Problem requirements
In the passage about covering solar panels, roughly how many grams per square meter do plastic corrugated sheets weigh?

Quoted passage
Holy crap...let's assume some magic and only need 30 seconds per panel to cover them. 348480*30 = 10454400 seconds = 2904 hours. The average work week is 40 hours...so with a 10 person team it'd only take 7.26 weeks of time to cover up every single panel. Assume leaving them on for a day, and then another 7.26 weeks to remove all of them. So...just shy of 2 months of warning would be needed to cover that one 10 acre farm. The math is...just mind boggling.


Now...the 7.26 weeks is unforgiveable, but what about the energy requirements. It's moving mass...so the amount of mass would be great to know. We start by approximating the square footage of panels, different from the area covered because the panels are not simply lain flat on the ground. 42 million kwh is what Apple claims, and google estimates that at 186,000,000 square feet of panel coverage. Let's assume that you use the equivalent of about 10 layers of corrugated plastic to minimize waste, but absorb enough kinetic energy from the hail. It's a gross estimate, but the goal is minimum weight and thick enough only to prevent catastrophic damage.
Plastic corrugated sheets are about 450 grams a square meter, or 0.092 pounds per square foot. 10 of those would be .92 pounds per square foot, or 171,120,000 total pounds of plastic. That's about 20,504,698 gallons of water equivalent....or about 19,450 elephants of plastic. Considering they have two fields in North Carolina, that's basically the mass of the remaining Asian elephants on the entire planet being wheeled out to cover a solar farm. Let's assume that it has a cost of about 100 cents per pound (which is insanely low), the cost of the protective covers is $171,120,000... If we estimate high and say that it's about $9 per square foot of panel, then to net save money the covering would have to prevent replacement of 19,013 square feet of solar panels. If you factor in the power losses from 7.4 weeks of down time average per panel, the astronomical cost of the protection, and what you have to save, this idea become unfathomably bad investments of resource.

Exercise data

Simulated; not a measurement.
{"material": "Pnma PtSi(101) on P6₃/mmc Mg(0001)", "family": "joints between two conductors", "design": {"substrate": "Mg", "film": "PtSi", "fit": 1}, "method": "One abrupt interface between two stoichiometric slabs in vacuum, at 0 K, with the film strained to the substrate. Indices are on the axes of each space group's standard setting. Each crystal was relaxed beforehand in r²SCAN+rVV10 in VASP. The learned potential PET-MAD ranked its faces and endings, and with D3 chose the arrangement, and but for magnetic metals and some other magnets set the film's thinning and inner displacements and each slab's far face, which DFT holds as they are. r²SCAN+rVV10 in our DFT code (PAW, 480 eV, dipole correction) relaxed up to 6 Å on each side of the interface, and the same atoms of each slab alone, for up to three pairs of endings. The values are those of the pair with the highest work of separation less the cost of its two cuts, which is the potential's less what the bare slabs gain in DFT.", "check_against_measurements": {"summary": "The works were compared with published values for 30 pairs. The 6 pairs of solid elements, whose values rest on estimated surface energies, were 0.27 J/m² off (root mean square), but the 24 of a metal on a carbide, nitride or boride, mostly measured as liquid drops and then raised by 28% (the median by which the solid metals' calculated surface energies exceed their liquids' measured surface tensions), were 1.3 J/m² too high on average, and their differences hardly beat predicting none (1.15 against 1.26 J/m²). The work functions of 41 faces, nearly all of elements, were 0.31 eV off, and 0.11 eV too low on average. Works between other compounds, and the distance, are unchecked. About a fifth of the library was added after this comparison: most of its magnets, ordered alloys and semimetals, every crystal of over 24 atoms, and those with Pr, Nd or a noble gas.", "properties": {"work of separation": {"bar": "missed, with an error in a change of 1.18 J/m², against a bar of 0.45 and 1.44 for predicting no change", "least_change_taken_as_resolved": "1.45 J/m²"}, "contact potential": {"bar": "missed, with an error in a change of 0.41 eV, against a bar of 0.30 and 0.82 for predicting no change", "least_change_taken_as_resolved": "0.45 eV"}}}, "warnings": ["Nothing tests how far the two crystals would react in time, or whether this interface could be grown. Other faces, endings or oxygen contents can give very different values."], "caution": "Some of these results are doubtful; see the notes after them.", "substrate": {"formula": "Mg", "space_group": "P6_3/mmc", "lattice_lengths_A": [3.142, 3.142, 5.236], "face": "(0001)", "cells_in_the_ending": 1, "outer_planes_before_relaxing": "Mg, Mg at 2.6 Å", "bare_work_function_eV": 3.9}, "film": {"formula": "PtSi", "space_group": "Pnma", "lattice_lengths_A": [5.611, 3.606, 5.932], "face": "(101)", "cells_in_the_ending": 1, "outer_planes_before_relaxing": "Pt₂Si, Si at 0.9 Å, Si at 1.7 Å, Pt₂Si at 2.5 Å", "on_the_relaxed_bare_face": "each element's outermost atom lies at a depth of 0.0 Å for Si and 0.1 Å for Pt", "note": "The lattice lengths are the unstrained crystal's, and the bare levels the strained film's.", "bare_work_function_eV": 5.07}, "fit": "4 cells of PtSi(101) on 14 of Mg(0001), with [10-1] along [5-4-10], in 119.7 Å² and 166 atoms; the film is strained by +1.8% and −0.2% in the plane and −0.4% along its normal", "values": {"work_of_separation_J_per_m2": 2.56, "shortest_distance_across_A": 2.68, "contact_potential_eV": 1.17}, "standard_errors": {}, "definitions": {"work_of_separation_J_per_m2": "The energy to part the interface into two relaxed slabs, with the film still strained.", "shortest_distance_across_A": "The shortest distance between an atom of the substrate and one of the film.", "contact_potential_eV": "The film's work function less the substrate's, on the bare faces that join."}, "search": ["the learned potential PET-MAD, with D3's dispersion, relaxed 32 placings, and has a work of separation of 2.72 J/m² for this one", "Mg ends, before relaxing and in one cell of its face, in Mg, Mg at 2.6 Å", "PtSi ends, before relaxing and in one cell of its face, in Pt₂Si, Si at 0.9 Å, Si at 1.7 Å, Pt₂Si at 2.5 Å"], "other_endings": [], "bonding": "shortest distance across 2.68 Å (Pt–Mg, the film's atom first); contacts within 1.17 times their covalent radii and 0.7 Å of both atoms' shortest: Pt–Mg 26.7 per nm² at 2.68–3.17 Å, Si–Mg 12.5 per nm² at 2.70–2.95 Å", "structure": {"cell_A": [[-1.571, 8.163, 0.0], [-14.138, -2.721, 0.0], [0.0, 0.0, 36.0]], "symbols": "Mg Mg Mg Mg Mg Mg Mg Mg Mg Mg Mg Mg Mg Mg Mg Mg Mg Mg Mg Mg Mg Mg Mg Mg Mg Mg Mg Mg Mg Mg Mg Mg Mg Mg Mg Mg Mg Mg Mg Mg Mg Mg Mg Mg Mg Mg Mg Mg Mg Mg Mg Mg Mg Mg Mg Mg Mg Mg Mg Mg Mg Mg Mg Mg Mg Mg Mg Mg Mg Mg Pt Pt Si Si Si Si Pt Pt Pt Pt Si Si Si Si Pt Pt Pt Pt Si Si Si Si Pt Pt Pt Pt Si Si Si Si Pt Pt Pt Pt Si Si Si Si Pt Pt Pt Pt Si Si Si Si Pt Pt Pt Pt Si Si Si Si Pt Pt Pt Pt Si Si Si Si Pt Pt Pt Pt Si Si Si Si Pt Pt Pt Pt Si Si Si Si Pt Pt Pt Pt Si Si Si Si Pt Pt Pt Pt Si Si Si Si Pt Pt", "substrate_atoms": 70, "positions_from_the_learned_potential_A": [[-11.0, 0.91, 6.55], [-12.57, 1.81, 9.16], [-11.0, 0.91, 11.76], [-12.57, 1.61, 14.29], [-10.78, 2.28, 17.86], [-12.57, 3.63, 6.55], [-14.14, 4.53, 9.16], [-12.57, 3.63, 11.76], [-14.25, 4.57, 14.18], [-12.69, 3.56, 16.26], [-7.85, 0.91, 6.55], [-9.42, 1.81, 9.16], [-7.85, 0.91, 11.76], [-9.49, 1.75, 14.38], [-8.44, 0.51, 16.96], [-9.43, 3.63, 6.55], [-10.99, 4.53, 9.16], [-9.43, 3.63, 11.76], [-11.06, 4.51, 14.1], [-9.37, 4.02, 16.25], [-9.43, -1.81, 6.55], [-10.99, -0.91, 9.16], [-9.43, -1.81, 11.76], [-10.92, -1.02, 14.33], [-11.35, 5.86, 17.28], [-4.71, 0.91, 6.55], [-6.28, 1.81, 9.16], [-4.71, 0.91, 11.76], [-6.39, 1.84, 14.44], [-4.87, 0.95, 16.89], [-6.28, 3.63, 6.55], [-7.85, 4.53, 9.16], [-6.28, 3.63, 11.76], [-7.66, 4.59, 14.19], [-6.91, 3.18, 17.46], [-7.85, 6.35, 6.55], [-7.85, -0.91, 9.16], [-7.85, 6.35, 11.76], [-7.81, -1.06, 14.46], [-7.68, 6.26, 17.23], [-1.57, 0.91, 6.55], [-3.14, 1.81, 9.16], [-1.57, 0.91, 11.76], [-3.21, 1.91, 14.37], [-1.54, 1.59, 16.89], [-3.14, 3.63, 6.55], [-4.71, 4.53, 9.16], [-3.14, 3.63, 11.76], [-4.67, 4.6, 14.5], [-3.63, 3.78, 17.43], [-4.71, 6.35, 6.55], [-6.28, 7.25, 9.16], [-4.71, 6.35, 11.76], [-4.67, -0.86, 14.44], [-4.32, 6.74, 17.2], [-12.57, -1.81, 6.55], [-14.14, -0.91, 9.16], [-12.57, -1.81, 11.76], [-14.12, -0.92, 14.34], [-12.21, -0.28, 16.92], [-14.14, 0.91, 6.55], [-1.57, 4.53, 9.16], [-14.14, 0.91, 11.76], [-1.56, 4.55, 14.64], [-14.46, 1.68, 17.59], [-1.57, 6.35, 6.55], [-3.14, 7.25, 9.16], [-1.57, 6.35, 11.76], [-3.14, 7.36, 14.46], [-15.13, 4.81, 17.23], [-9.51, 5.36, 29.37], [-6.93, 1.53, 29.34], [-6.47, -0.88, 29.45], [-7.39, 3.89, 28.84], [-8.76, 1.5, 27.92], [-9.66, 6.22, 27.23], [-9.2, 3.78, 27.01], [-6.62, -0.03, 26.97], [-8.74, 1.41, 25.48], [-7.75, 5.78, 25.42], [-7.28, 3.39, 25.31], [-6.63, -0.01, 24.61], [-9.58, 5.75, 23.83], [-8.92, 2.36, 23.15], [-8.46, -0.04, 23.0], [-7.48, 4.34, 22.97], [-9.57, 5.72, 21.42], [-6.99, 1.98, 21.44], [-6.53, -0.43, 21.24], [-7.43, 4.34, 20.54], [-8.74, 1.92, 19.66], [-8.11, -1.37, 19.2], [-9.22, 4.35, 18.89], [-6.64, 0.58, 18.96], [-13.04, 4.68, 29.37], [-10.47, 0.85, 29.34], [-10.0, -1.56, 29.45], [-10.92, 3.21, 28.84], [-12.29, 0.82, 27.92], [-13.19, 5.54, 27.23], [-12.74, 3.1, 27.01], [-10.16, -0.71, 26.97], [-12.27, 0.73, 25.48], [-11.29, 5.1, 25.42], [-10.82, 2.71, 25.31], [-10.16, -0.69, 24.61], [-13.11, 5.07, 23.83], [-12.44, 1.68, 23.15], [-11.99, -0.72, 23.0], [-11.0, 3.66, 22.95], [-13.11, 5.05, 21.43], [-10.54, 1.32, 21.39], [-10.08, -1.11, 21.22], [-11.0, 3.7, 20.51], [-12.44, 1.19, 19.69], [-11.79, -2.09, 19.18], [-12.89, 3.66, 18.91], [-10.26, -0.16, 18.94], [-2.44, 6.72, 29.37], [-14.0, 0.17, 29.34], [-13.54, -2.24, 29.45], [-14.45, 2.53, 28.84], [-1.69, 2.86, 27.92], [-2.59, 7.58, 27.23], [-2.13, 5.14, 27.01], [-13.69, -1.39, 26.97], [-1.67, 2.77, 25.48], [-14.82, 4.42, 25.42], [-14.35, 2.03, 25.31], [-13.7, -1.37, 24.61], [-2.51, 7.11, 23.83], [-1.84, 3.72, 23.18], [-1.39, 1.32, 23.01], [-14.53, 2.98, 22.97], [-2.5, 7.07, 21.46], [-14.11, 0.6, 21.43], [-13.63, -1.81, 21.23], [-14.56, 2.97, 20.54], [-1.81, 3.27, 19.69], [-1.18, -0.09, 19.22], [-2.3, 5.65, 18.98], [-13.89, -0.84, 18.94], [-5.97, 6.04, 29.37], [-3.4, 2.21, 29.34], [-2.93, -0.2, 29.45], [-3.85, 4.57, 28.84], [-5.22, 2.18, 27.92], [-6.12, 6.9, 27.23], [-5.67, 4.46, 27.01], [-3.09, 0.65, 26.97], [-5.2, 2.09, 25.48], [-4.22, 6.46, 25.42], [-3.75, 4.07, 25.31], [-3.1, 0.67, 24.61], [-6.04, 6.43, 23.83], [-5.39, 3.04, 23.18], [-4.93, 0.64, 23.01], [-3.94, 5.03, 23.0], [-6.04, 6.39, 21.46], [-3.48, 2.64, 21.47], [-3.01, 0.23, 21.26], [-3.92, 4.97, 20.62], [-5.25, 2.62, 19.68], [-4.59, -0.74, 19.22], [-5.67, 5.01, 18.98], [-3.2, 1.25, 18.98]], "relaxed_positions_A": [[-11.0, 0.91, 6.55], [-12.57, 1.81, 9.16], [-11.0, 0.91, 11.76], [-12.56, 1.66, 14.27], [-10.78, 2.28, 17.86], [-12.57, 3.63, 6.55], [-14.14, 4.53, 9.16], [-12.57, 3.63, 11.76], [-14.23, 4.59, 14.19], [-12.66, 3.59, 16.31], [-7.85, 0.91, 6.55], [-9.42, 1.81, 9.16], [-7.85, 0.91, 11.76], [-9.48, 1.79, 14.34], [-8.44, 0.57, 16.94], [-9.43, 3.63, 6.55], [-10.99, 4.53, 9.16], [-9.43, 3.63, 11.76], [-11.06, 4.56, 14.1], [-9.39, 4.03, 16.29], [-9.43, -1.81, 6.55], [-10.99, -0.91, 9.16], [-9.43, -1.81, 11.76], [-10.93, -0.96, 14.3], [-11.35, 5.95, 17.2], [-4.71, 0.91, 6.55], [-6.28, 1.81, 9.16], [-4.71, 0.91, 11.76], [-6.36, 1.85, 14.4], [-4.87, 0.96, 16.89], [-6.28, 3.63, 6.55], [-7.85, 4.53, 9.16], [-6.28, 3.63, 11.76], [-7.69, 4.6, 14.18], [-6.91, 3.2, 17.44], [-7.85, 6.35, 6.55], [-7.85, -0.91, 9.16], [-7.85, 6.35, 11.76], [-7.82, -1.01, 14.42], [-7.68, 6.25, 17.2], [-1.57, 0.91, 6.55], [-3.14, 1.81, 9.16], [-1.57, 0.91, 11.76], [-3.2, 1.92, 14.33], [-1.54, 1.6, 16.89], [-3.14, 3.63, 6.55], [-4.71, 4.53, 9.16], [-3.14, 3.63, 11.76], [-4.69, 4.59, 14.53], [-3.63, 3.79, 17.47], [-4.71, 6.35, 6.55], [-6.28, 7.25, 9.16], [-4.71, 6.35, 11.76], [-4.69, -0.84, 14.41], [-4.32, 6.69, 17.2], [-12.57, -1.81, 6.55], [-14.14, -0.91, 9.16], [-12.57, -1.81, 11.76], [-14.13, -0.88, 14.31], [-12.21, -0.24, 16.91], [-14.14, 0.91, 6.55], [-1.57, 4.53, 9.16], [-14.14, 0.91, 11.76], [-1.57, 4.58, 14.65], [-14.45, 1.69, 17.58], [-1.57, 6.35, 6.55], [-3.14, 7.25, 9.16], [-1.57, 6.35, 11.76], [-3.14, 7.36, 14.44], [-15.14, 4.78, 17.21], [-9.5, 5.34, 29.38], [-6.92, 1.51, 29.35], [-6.46, -0.91, 29.46], [-7.38, 3.87, 28.85], [-8.75, 1.48, 27.93], [-9.65, 6.19, 27.24], [-9.19, 3.76, 27.02], [-6.61, -0.06, 26.98], [-8.72, 1.38, 25.49], [-7.74, 5.76, 25.43], [-7.27, 3.36, 25.32], [-6.62, -0.03, 24.62], [-9.57, 5.73, 23.84], [-8.92, 2.35, 23.16], [-8.45, -0.04, 23.01], [-7.47, 4.33, 22.97], [-9.56, 5.74, 21.46], [-6.99, 1.98, 21.44], [-6.53, -0.42, 21.25], [-7.44, 4.34, 20.55], [-8.74, 1.93, 19.66], [-8.12, -1.38, 19.2], [-9.23, 4.35, 18.95], [-6.66, 0.59, 18.96], [-13.03, 4.66, 29.38], [-10.46, 0.83, 29.35], [-9.99, -1.59, 29.46], [-10.91, 3.19, 28.85], [-12.28, 0.8, 27.93], [-13.18, 5.51, 27.24], [-12.73, 3.08, 27.02], [-10.14, -0.74, 26.98], [-12.26, 0.7, 25.49], [-11.28, 5.08, 25.43], [-10.81, 2.68, 25.32], [-10.15, -0.71, 24.62], [-13.1, 5.05, 23.84], [-12.43, 1.67, 23.15], [-11.98, -0.72, 23.01], [-10.99, 3.65, 22.95], [-13.09, 5.07, 21.46], [-10.53, 1.3, 21.41], [-10.07, -1.1, 21.24], [-10.99, 3.69, 20.52], [-12.43, 1.19, 19.7], [-11.78, -2.11, 19.17], [-12.89, 3.64, 18.98], [-10.27, -0.16, 18.95], [-2.43, 6.7, 29.38], [-13.99, 0.15, 29.35], [-13.53, -2.27, 29.46], [-14.44, 2.51, 28.85], [-1.68, 2.84, 27.93], [-2.58, 7.56, 27.24], [-2.12, 5.12, 27.02], [-13.68, -1.42, 26.98], [-1.66, 2.74, 25.49], [-14.81, 4.4, 25.43], [-14.34, 2.0, 25.32], [-13.69, -1.39, 24.62], [-2.5, 7.09, 23.84], [-1.83, 3.71, 23.18], [-1.38, 1.32, 23.02], [-14.52, 2.97, 22.97], [-2.49, 7.09, 21.48], [-14.09, 0.59, 21.44], [-13.62, -1.8, 21.24], [-14.56, 2.96, 20.56], [-1.79, 3.27, 19.69], [-1.18, -0.09, 19.22], [-2.27, 5.65, 19.01], [-13.87, -0.83, 18.94], [-5.96, 6.02, 29.38], [-3.39, 2.19, 29.35], [-2.92, -0.23, 29.46], [-3.84, 4.55, 28.85], [-5.21, 2.16, 27.93], [-6.11, 6.88, 27.24], [-5.66, 4.44, 27.02], [-3.08, 0.62, 26.98], [-5.19, 2.06, 25.49], [-4.21, 6.44, 25.43], [-3.74, 4.04, 25.32], [-3.08, 0.65, 24.62], [-6.03, 6.41, 23.84], [-5.38, 3.03, 23.18], [-4.92, 0.64, 23.03], [-3.92, 5.01, 22.99], [-6.02, 6.42, 21.48], [-3.47, 2.65, 21.47], [-3.01, 0.25, 21.27], [-3.92, 5.0, 20.6], [-5.26, 2.62, 19.68], [-4.61, -0.74, 19.21], [-5.7, 5.01, 19.0], [-3.21, 1.26, 18.99]], "largest_force_eV_per_A": 0.038}, "notes_on_the_results": {"warnings": ["The joined cell has rearranged, moving an atom of Mg in Mg by 1.6 Å, and another search could end elsewhere."]}, "run_times": ["structure search with the learned potential PET-MAD and D3 (166 atoms): 295 s on 16 vCPUs (AMD EPYC).", "r²SCAN+rVV10 relaxation of a slab in our DFT code, 3 runs (70 to 166 atoms): 43 to 425 s each on 16 vCPUs (AMD EPYC).", "r²SCAN+rVV10 single point of a slab in our DFT code, 3 runs (70 to 166 atoms): 35 to 275 s each on 16 vCPUs (AMD EPYC, Intel Xeon)."]}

Answer area
About 450 grams.